Emerging and persistent challenges of transitioning to solid-state electrolytes for hydrogen production from water splitting

Abstract

One of the biggest challenges we are faced with in the 21st century is closing the anthropogenic carbon cycle and shifting away from a fossil-fuel dependent society. Hydrogen, one of the alternative fuels, is seeing unprecedented investment and deployment. However, obtaining cost competitive green hydrogen at industrial scale remains a challenge. Optimizing water electrolysis is, in this context, an increasingly important research area. Currently, a major portion of electrolytic green hydrogen is generated by aqueous alkaline electrolytes, but their limitation to relatively low current densities, low operating pressures and the corrosion of metallic components over prolonged use, as well as other fluctuating parameters, raise the price of hydrogen to an uncompetitive level.
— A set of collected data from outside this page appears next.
DFT results

GeSiO<sub>4</sub> in I-4, #82 | G0W0 with spin-orbit coupling | computed electronic band gap: 8.62 eV
Hf2Mn3Ir in R-3m | DFT-r2SCAN | computed electronic band gap: 0.00 eV
Ni<sub>2</sub>N in P4/mmm, #123 | DFT-r2SCAN | computed electronic band gap: 0.00 eV
Magnéli phase V<sub>5</sub>O<sub>9</sub> | DFT-HSE06 | computed electronic band gap: 1.46 eV; vs lab value: band gap = 0.2 eV
MgAl<sub>2</sub>SiN<sub>4</sub> in Pmn2<sub>1</sub>, #31 | DFT-r2SCAN | computed electronic band gap: 4.89 eV
Ba<sub>2</sub>S<sub>3</sub> in C2/m, #12 | DFT-HSE06 | computed electronic band gap: 2.61 eV
Ca3Ti2O7 in Cmc21 | DFT-HSE06 | computed electronic band gap: 4.09 eV; vs lab value: band gap = 3.94 eV (single crystal, 300 K, optical absorption)
Sc<sub>2</sub>CoP in Amm2, #38 | DFT-r2SCAN | computed electronic band gap: 0.00 eV
Na<sub>2</sub>LiP in P6<sub>3</sub>/mmc, #194 | r2SCAN+rVV10 | computed electronic band gap: 1.38 eV
MgSc2S4 in Fd-3m | DFT-HSE06 | computed electronic band gap: 2.63 eV; vs lab value: band gap = 3.0 eV (powder, 300 K, optical)
RbLiS in P4/nmm, #129 | r2SCAN+rVV10 | computed electronic band gap: 3.45 eV
Rb2LiAlF6 in Fm-3m | DFT-HSE06 | computed electronic band gap: 9.95 eV
CaBeO<sub>2</sub> in P3<sub>1</sub>21, #152 | DFT-HSE06 | computed electronic band gap: 6.88 eV
Bi<sub>3</sub>AsTe<sub>6</sub> in R3m, #160 | DFT-HSE06 | computed electronic band gap: 0.79 eV
Zn<sub>4</sub>Se<sub>3</sub>S in I-42m, #121 | DFT-r2SCAN | computed electronic band gap: 2.04 eV
Sc<sub>2</sub>NCl in R-3m, #166 | DFT-r2SCAN | computed electronic band gap: 0.00 eV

Water electrolysers using solid-state electrolytes (SSEs) have been gaining more interest in recent years in an attempt to accelerate cost competitive electrolytic green hydrogen production at scale. Despite many advantages, SSE-based electrolysers are still facing limitations such as sub-optimal ionic conductivity, inefficient electrode/electrolyte interface and short operating lifetimes. In this review, we aim to offer an overview of both the current state-of-the-art SSE technologies, as well as the most recent material designs addressing these limitations. We outline advancements made in the field of electrolysis technologies which we believe could serve as inspiration for the further improvement of SSEs in water electrolysis. Lastly, we summarize the remaining open questions and emerging trends, hoping that further research will use the improvements made in various fields to improve the efficiency of SSEs in water electrolysis.